These are chat archives for FreeCodeCamp/Help

6th
Apr 2015
Suzanne Atkinson
@AdventureBear
Apr 06 2015 02:17
so...spinal case... I think this code works but when I put it in a bonfire, the user tests don't run. What's going on?
Tim Pinoy
@waeren
Apr 06 2015 02:29
@AdventureBear All your variables are global.
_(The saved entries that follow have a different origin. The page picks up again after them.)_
Sb -13.855 10.782 13.863
Sb -7.684 10.776 13.851
Sb -20.175 10.938 13.944
Sb -16.953 13.863 13.864
Sb -10.77 13.858 13.856
Sb -13.863 16.936 13.859
Sb -7.686 16.929 13.851
Sb -20.007 16.963 13.886
Sb -16.952 19.996 13.855
Sb -10.787 20.013 13.854
Al -23.722 14.786 14.794
Al -15.266 6.022 15.32
Al -12.304 9.223 15.382
Al -18.532 9.282 15.37
Al -15.402 12.323 15.395
Al -9.23 12.312 15.392
Al -21.825 12.67 15.392
Al -18.474 15.414 15.421
Al -12.316 15.396 15.396
Al -6.136 15.376 15.378
Al -15.391 18.483 15.405
Al -9.239 18.467 15.385
Al -18.455 21.569 15.404
Al -21.529 18.488 15.455
Sb -23.083 16.781 16.769
Sb -13.83 7.643 16.895
Sb -16.938 10.765 16.921
Sb -10.774 10.775 16.929
Sb -13.863 13.863 16.938
Sb -7.688 13.852 16.931
Sb -10.777 16.938 16.94
Sb -13.853 20.029 16.945
Sb -16.92 23.115 16.949
Sb -20.013 13.879 16.957
Sb -16.928 16.956 16.955
Sb -19.996 20.061 16.97
Al -15.385 9.19 18.428
Al -24.577 18.367 18.361
Al -12.317 12.314 18.466
Al -15.392 15.406 18.486
Al -9.238 15.384 18.47
Al -21.534 15.453 18.476
Al -18.47 18.496 18.5
Al -21.554 21.579 18.506
Sb -13.863 10.75 19.978
Sb -16.952 13.857 19.995
Sb -10.786 13.857 20.017
Sb -13.855 16.948 20.031
Sb -23.105 19.976 19.973
Sb -16.936 20.038 20.041
Sb -20 16.963 20.055
Sb -20.036 23.136 20.064
Al -18.456 15.403 21.571
Al -21.552 18.506 21.574
Sb -13.923 13.853 23.028
Sb -16.919 16.944 23.119
Sb -20.033 20.062 23.134
Sb -23.147 23.124 23.127

A periodic cell (Al27HSb26, charge +1, atomic moments summing to 0.3 μB), relaxed in r2SCAN+rVV10:
54
Lattice="9.2372 0 -9.2372 0 9.2372 -9.2372 9.2372 9.2372 0" pbc="T T T"
H 9.831 10.514 -17.196
Sb 13.904 13.891 -16.854
Sb 16.908 16.948 -16.917
Al 9.336 12.142 -15.509
Al 12.284 15.393 -15.355
Sb 10.738 7.698 -13.859
Sb 7.729 10.725 -13.899
Sb 10.735 13.806 -13.883
Sb 13.904 10.829 -13.792
Sb 16.94 13.885 -13.828
Sb 13.813 16.931 -13.809
Al 6.139 6.164 -12.294
Al 9.232 9.234 -12.277
Al 12.295 12.341 -12.297
Al 9.269 15.43 -12.268
Sb 10.735 4.623 -10.802
Sb 7.691 7.687 -10.754
Sb 13.842 7.692 -10.769
Sb 4.667 10.747 -10.796
Sb 10.784 10.774 -10.767
Sb 16.907 10.784 -10.772
Sb 7.72 13.86 -10.77
Sb 13.822 13.888 -10.758
Sb 10.731 17.051 -10.654
Al 15.361 12.32 -9.253
Al 3.041 6.187 -9.224
Al 9.233 6.155 -9.211
Al 6.189 9.238 -9.197
Al 12.313 9.234 -9.224
Al 9.252 12.315 -9.232
Al 9.185 0.172 -9.078
Sb 7.75 4.53 -7.708
Sb 4.633 7.686 -7.686
Sb 10.783 7.688 -7.69
Sb 7.732 10.776 -7.681
Sb 13.853 10.773 -7.694
Sb 10.775 13.859 -7.689
Al 12.315 12.308 -6.166
Al 9.217 15.389 -6.179
Al 6.212 6.112 -6.141
Al 9.252 9.219 -6.146
Al 15.343 9.205 -6.138
Al 6.216 12.305 -6.135
Al 3.228 9.159 -5.981
Sb 4.624 4.605 -4.63
Sb 7.717 7.682 -4.608
Sb 10.777 10.781 -4.622
Al 6.217 3.102 -3.116
Al 3.099 6.16 -3.097
Al 6.175 9.203 -3.059
Al 9.213 12.282 -3.092
Al 12.27 9.243 -3.049
Al 3.312 3.308 -0.179
Al 6.175 6.168 -0.013

A periodic cell (Al27HSb26), relaxed in r2SCAN+rVV10:
54
Lattice="9.2372 0 -9.2372 0 9.2372 -9.2372 9.2372 9.2372 0" pbc="T T T"
Al 15.373 15.375 -18.372
Sb 13.613 13.608 -17.078
Sb 17.114 17.135 -17.048
H 11.582 10.361 -16.226
Al 12.318 15.302 -15.475
Al 9.228 6.25 -15.439
Al 15.297 12.322 -15.438
Al 12.377 9.29 -15.31
Sb 16.887 13.898 -13.978
Sb 13.869 16.883 -13.974
Sb 10.802 7.698 -13.833
Sb 7.632 10.722 -13.781
Sb 13.932 10.762 -13.754
Sb 10.819 13.871 -13.774
Al 18.404 12.372 -12.406
Al 15.39 15.394 -12.367
Al 12.309 6.127 -12.263
Al 9.265 9.215 -12.277
Al 12.342 12.273 -12.256
Al 6.08 12.329 -12.211
Al 9.227 15.433 -12.229
Sb 10.741 4.539 -10.771
Sb 7.671 7.686 -10.787
Sb 16.971 10.804 -10.796
Sb 13.851 13.897 -10.776
Sb 10.798 17.021 -10.755
Sb 13.861 7.663 -10.723
Sb 4.505 10.714 -10.739
Sb 10.765 10.774 -10.727
Sb 7.676 13.863 -10.717
Al 9.244 6.148 -9.274
Al 15.369 12.29 -9.282
Al 9.64 0.502 -9.231
Al 11.744 2.553 -9.199
Al 3.071 6.196 -9.231
Al 6.134 9.22 -9.234
Al 12.309 9.213 -9.212
Al 9.222 12.315 -9.191
Sb 7.667 4.615 -7.739
Sb 4.612 7.702 -7.656
Sb 10.754 7.672 -7.692
Sb 7.659 10.77 -7.688
Sb 13.842 10.787 -7.7
Sb 10.771 13.889 -7.693
Al 9.223 9.235 -6.163
Al 15.428 9.219 -6.236
Al 12.293 12.321 -6.161
Al 6.143 6.154 -6.12
Al 8.983 3.31 -5.878
Sb 4.601 4.602 -4.595
Sb 7.71 7.683 -4.599
Sb 10.758 10.779 -4.628
Al 12.344 9.179 -3.176
Al 6.201 9.195 -3.002

A periodic cell (Al27HSb26, charge +2), relaxed in HSE06:
54
Lattice="9.2372 0 -9.2372 0 9.2372 -9.2372 9.2372 9.2372 0" pbc="T T T"
Al 12.229 12.249 -18.388
H 11.278 11.329 -17.442
Sb 13.824 13.833 -16.95
Sb 16.896 16.886 -16.897
Sb 10.736 7.654 -13.825
Sb 7.677 10.726 -13.837
Sb 13.89 10.855 -13.828
Sb 10.848 13.891 -13.826
Sb 16.93 13.865 -13.848
Sb 13.857 16.944 -13.848
Al 6.167 6.177 -12.319
Al 9.258 9.246 -12.276
Al 12.305 12.305 -12.256
Sb 7.697 7.709 -10.777
Sb 13.856 7.702 -10.78
Sb 16.911 10.851 -10.808
Sb 7.702 13.847 -10.78
Sb 13.864 13.879 -10.778
Sb 10.834 16.913 -10.799
Sb 10.792 4.6 -10.747
Sb 4.584 10.791 -10.74
Sb 10.778 10.772 -10.745
Al 9.27 6.189 -9.264
Al 6.179 9.274 -9.256
Al 12.312 9.214 -9.232
Al 9.219 12.302 -9.234
Al 15.341 12.301 -9.22
Al 12.29 15.342 -9.211
Sb 7.673 4.652 -7.767
Sb 4.643 7.675 -7.757
Sb 10.772 7.703 -7.689
Sb 7.698 10.776 -7.687
Sb 13.826 10.769 -7.698
Sb 10.771 13.814 -7.693
Al 12.347 6.187 -6.186
Al 9.243 9.244 -6.16
Al 15.355 9.241 -6.176
Al 6.18 12.351 -6.193
Al 9.25 15.344 -6.173
Al 3.076 3.064 -6.141
Al 6.161 6.157 -6.137
Al 8.958 3.387 -5.874
Al 3.405 8.932 -5.834
Sb 4.62 4.611 -4.625
Sb 7.704 7.708 -4.622
Sb 10.77 10.775 -4.616
Al 3.099 0.035 -3.095
Al 0.037 3.113 -3.099
Al 6.13 3.084 -3.053
Al 9.219 6.156 -3.079
Al 6.16 9.225 -3.08
Al 3.1 6.12 -3.05
Al 8.909 8.923 -0.326
Al 6.122 6.115 -0.025

Relaxed point defects in Ca3Al2Cu2S2O5 (I4/mmm)

Each is one defect in a periodic cell, named by the atoms that it adds and removes. Nearby atoms may have rearranged, and its site needn't be the most stable one. Unless it was free, the lattice is the bulk crystal's, which may come from another functional.

One interstitial Cu atom (Al18Ca27Cu19O45S18, charge +1), loosely relaxed in r2SCAN:
127
Lattice="11.1223 0 0 0 11.1223 0 5.5612 5.5612 12.7978" pbc="T T T"
O 0.024 0.002 -0.001
Ca 9.257 5.547 0.031
Ca 5.542 9.241 0.001
O 3.699 11.1 0.004
Al 3.711 3.709 1.753
Al 7.397 3.7 1.757
Al 11.122 3.699 1.762
Al 3.705 7.388 1.757
Al 7.406 7.403 1.76
Al 11.124 7.398 1.759
Al 3.703 11.112 1.77
Al 7.402 11.113 1.76
Al 11.126 11.114 1.761
O 3.702 1.85 2.023
O 7.401 1.842 2.046
O 1.853 3.696 2.023
O 9.257 3.709 2.03
O 7.417 5.554 2.039
O 1.849 7.397 2.037
O 5.559 7.408 2.034
O 9.266 7.392 2.05
O 3.711 9.248 2.027
O 9.264 11.113 2.042
O 11.124 1.844 2.069
O 5.557 3.7 2.05
O 3.707 5.55 2.059
O 11.11 5.548 2.058
O 7.402 9.259 2.062
O 11.123 9.258 2.05
O 1.851 11.115 2.086
O 5.553 11.105 2.078
Ca 9.259 1.878 3.418
Ca 9.255 9.236 3.421
Ca 5.539 1.849 3.473
Ca 1.864 1.858 3.488
Ca 1.854 5.538 3.477
Ca 9.259 5.544 3.507
Ca 5.562 5.557 3.488
Ca 1.878 9.246 3.451
Ca 5.549 9.248 3.502
S 3.697 3.698 4.877
S 7.407 3.724 4.891
S 11.113 3.702 4.889
S 3.73 7.4 4.879
S 7.421 7.404 4.908
S 11.125 7.382 4.912
S 3.701 11.11 4.887
S 7.436 11.116 4.976
S 11.084 11.105 5.006
Cu 11.802 9.112 6.204
Cu 9.622 9.899 6.197
Cu 9.101 12.12 6.164
Cu 6.962 13.054 6.239
Cu 13.046 7.09 6.276
Cu 9.21 3.569 6.403
Cu 5.517 3.839 6.366
Cu 13.032 3.78 6.389
Cu 3.772 5.536 6.391
Cu 11.056 5.475 6.405
Cu 7.443 5.569 6.403
Cu 5.542 7.393 6.403
Cu 9.298 7.43 6.412
Cu 3.561 9.185 6.385
Cu 7.297 9.224 6.381
Cu 5.44 11.034 6.417
Cu 13.089 11.216 6.414
Cu 3.777 13.028 6.391
Cu 11.311 13.072 6.367
S 9.261 5.533 7.878
S 12.974 5.544 7.93
S 5.564 5.56 7.92
S 5.53 9.244 7.896
S 5.538 12.965 7.948
S 12.998 12.989 7.909
S 13.005 9.282 8.012
S 9.182 9.155 8.129
S 9.3 13.038 8.091
Ca 7.387 7.382 9.304
Ca 11.121 7.392 9.283
Ca 14.822 7.399 9.282
Ca 7.397 11.113 9.273
Ca 11.122 11.114 9.27
Ca 14.828 11.113 9.301
Ca 7.404 14.826 9.285
Ca 11.125 14.833 9.302
Ca 14.832 14.832 9.28
O 7.412 5.545 10.745
O 11.113 5.554 10.743
O 5.557 11.109 10.743
O 9.261 11.114 10.737
O 14.826 12.978 10.735
O 12.979 14.824 10.739
O 14.826 5.552 10.779
O 5.547 7.404 10.75
O 9.261 7.398 10.793
O 12.972 7.399 10.764
O 7.4 9.257 10.789
O 11.121 9.257 10.75
O 14.822 9.25 10.754
O 12.969 11.119 10.76
O 7.403 12.967 10.768
O 11.126 12.966 10.773
O 5.554 14.823 10.767
O 9.258 14.822 10.779
Al 9.264 5.548 11.032
Al 12.962 5.548 11.026
Al 5.562 5.553 11.029
Al 5.549 9.262 11.024
Al 9.263 9.259 11.002
Al 12.971 9.264 11.012
Al 5.55 12.959 11.019
Al 9.266 12.966 11.007
Al 12.976 12.968 11.02
Ca 11.107 7.42 12.739
Ca 14.817 7.412 12.715
Ca 7.421 11.108 12.728
Ca 11.113 11.114 12.722
Ca 7.422 14.802 12.736
Ca 14.824 14.815 12.722
Ca 7.428 7.426 12.766
O 9.285 9.289 12.781
O 12.967 9.256 12.787
O 16.654 9.253 12.795
O 9.262 12.942 12.786
O 12.996 12.987 12.791
O 16.66 12.956 12.791
O 12.943 16.659 12.795

One interstitial Al atom (Al19Ca27Cu18O45S18, charge +3), relaxed in r2SCAN:
127
Lattice="11.1223 0 0 0 11.1223 0 5.5612 5.5612 12.7978" pbc="T T T"
Al 7.354 7.354 1.733
Al 11.181 7.352 1.728
Al 7.353 11.182 1.732
Al 11.183 11.183 1.727
Al 3.707 3.708 1.766
Al 7.432 3.707 1.754
Al 11.105 3.707 1.752
Al 3.705 7.431 1.753
Al 3.706 11.105 1.755
O 3.708 1.843 2.026
O 7.442 1.84 2.027
O 11.088 1.841 2.029
O 1.842 3.706 2.026
O 5.573 3.705 2.029
O 3.708 5.574 2.028
O 7.445 5.573 2.026
O 11.086 5.572 2.028
O 1.838 7.444 2.028
O 5.572 7.447 2.025
O 1.84 11.09 2.028
O 5.572 11.087 2.026
O 9.268 3.704 2.064
O 3.706 9.268 2.065
O 7.515 9.269 2.147
Al 9.268 9.269 2.072
O 11.021 9.269 2.135
O 9.269 11.022 2.141
O 9.269 7.517 2.154
Ca 1.86 1.859 3.506
Ca 5.554 1.857 3.509
Ca 9.262 1.87 3.543
Ca 9.262 5.54 3.545
Ca 1.861 5.553 3.506
Ca 5.553 5.553 3.508
Ca 1.871 9.267 3.542
Ca 5.542 9.267 3.546
Ca 9.258 9.262 4.673
S 3.703 3.705 4.878
S 7.413 3.707 4.894
S 11.12 3.707 4.89
S 3.704 7.413 4.894
S 3.706 11.122 4.891
S 7.375 7.374 4.998
S 11.157 7.377 4.992
S 7.376 11.158 4.994
S 11.155 11.155 4.987
Cu 5.542 3.703 6.37
Cu 9.273 3.702 6.376
Cu 12.986 3.703 6.37
Cu 3.703 5.543 6.37
Cu 7.395 5.502 6.426
Cu 11.15 5.504 6.424
Cu 5.501 7.396 6.426
Cu 13.026 7.396 6.423
Cu 3.701 9.274 6.375
Cu 5.504 11.15 6.423
Cu 13.027 11.15 6.419
Cu 3.704 12.987 6.37
Cu 7.396 13.028 6.422
Cu 11.149 13.028 6.419
Cu 9.277 7.241 6.573
Cu 7.241 9.278 6.573
Cu 11.29 9.28 6.572
Cu 9.279 11.29 6.571
S 9.266 9.266 7.769
S 5.559 5.559 7.888
S 12.978 5.56 7.89
S 5.561 12.976 7.888
S 12.976 12.976 7.89
S 9.268 5.497 7.962
S 5.496 9.27 7.96
S 13.034 9.268 7.962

You need to use the var keyword
Suzanne Atkinson
@AdventureBear
Apr 06 2015 02:39
@waeren thanks.
Evgeny Klimenchenko
@Dzheky
Apr 06 2015 04:34
hey guys, can somebody explain the array.filter(); I've read it in MDN, and still can't understand what it does
Cristián Berríos
@crisberrios
Apr 06 2015 04:49
uh, I'd have a hard time explaining it better than MDN
but filter acts as a gate for array items
if they pass the test (function returns true) then the item gets pushed to the target array
if it returns false, it's discarded
http://reactive-extensions.github.io/learnrx/ here you can learn all the array methods by implementing them
:)
Szajbob
@Szajbob
Apr 06 2015 10:34

Hi All! I have a problem with symmetric difference bonfire, I wrote the function, but one of the checks the freecodecamp performs does not look correct. This one:

assert.deepEqual(sym([1, 1, 2, 5], [2, 2, 3, 5], [3, 4, 5, 5]), [1, 4, 5], 'should return an array of unique values');
AssertionError:should return an array of unique values: expected [ 2, 4 ] to deeply equal [ 1, 4, 5 ]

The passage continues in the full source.